Exercise prompt —
Within the data below, find the string "When" and return each line where it occurs.

Task input —
First-principles data

When monoclinic molybdenum(III) sulfide (Mo$_{2}$S$_{3}$) in P2$_{1}$/m is calculated with r²SCAN, the total magnetic moment per atom is 0.03 μB per atom.
We ran r²SCAN on hexagonal iron(III) selenite (Fe$_{2}$(SeO$_{3}$)$_{3}$) in P6$_{3}$/m and found that its volume is 14.3 Å3/atom. Experimentally, Fe2(SeO3)3 (P63/m) has a volume of 14.04 Å³/atom (293 K, diffraction).
We ran vdW-DF3-opt2 on GdRh2Si2 in I4/mmm and found that its P-wave velocity is 5.75 km s⁻¹, its shear-wave speed is 3.30 km s⁻¹ and its Θ$_{D}$ is 428 K.
We ran RPBE on trigonal iron dibromide (FeBr$_{2}$) in P$\bar{3}$m1 (remark: it relaxed far from the starting structure) and found that its formation enthalpy is -0.45 eV per atom. In the lab, it shows a formation enthalpy of -249.78 kJ/mol.
When hexagonal Hg$_{3}$AsS$_{4}$Br in P6$_{3}$mc is calculated with r²SCANh, the volume is 26.0 Å3/atom.
We ran r²SCAN+rVV10 with independent particles and G0W0's gap on zincblende cadmium(II) telluride (based on the r²SCAN-rVV10 crystal structure) (remark: at long wavelengths) and found that its n is 2.62 and its birefringence Δn is 0.000. In the lab, it shows a refractive index of 2.8 (zincblende, 300 K).
When spinel ZnGa2O4 in Fd-3m is calculated with PET-MAD, harmonic, on a structure that the potential relaxed and DFT didn't (remark: without LO-TO splitting), the top zone-centre optical mode is 698 cm⁻¹. As measured, ZnGa2O4 (Fd-3m) has a highest zone-centre phonon of 706 cm⁻¹ (powder, Raman).
When layered caesium antimony iodide is calculated with PBE0, the volume is 48.5 Å3/atom. In experiments on it, the volume is 46.04 Å³/atom (diffraction).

Output for this exercise —
When monoclinic molybdenum(III) sulfide (Mo$_{2}$S$_{3}$) in P2$_{1}$/m is calculated with r²SCAN, the total magnetic moment per atom is 0.03 μB per atom.
When hexagonal Hg$_{3}$AsS$_{4}$Br in P6$_{3}$mc is calculated with r²SCANh, the volume is 26.0 Å3/atom.
When spinel ZnGa2O4 in Fd-3m is calculated with PET-MAD, harmonic, on a structure that the potential relaxed and DFT didn't (remark: without LO-TO splitting), the top zone-centre optical mode is 698 cm⁻¹. As measured, ZnGa2O4 (Fd-3m) has a highest zone-centre phonon of 706 cm⁻¹ (powder, Raman).
When layered caesium antimony iodide is calculated with PBE0, the volume is 48.5 Å3/atom. In experiments on it, the volume is 46.04 Å³/atom (diffraction).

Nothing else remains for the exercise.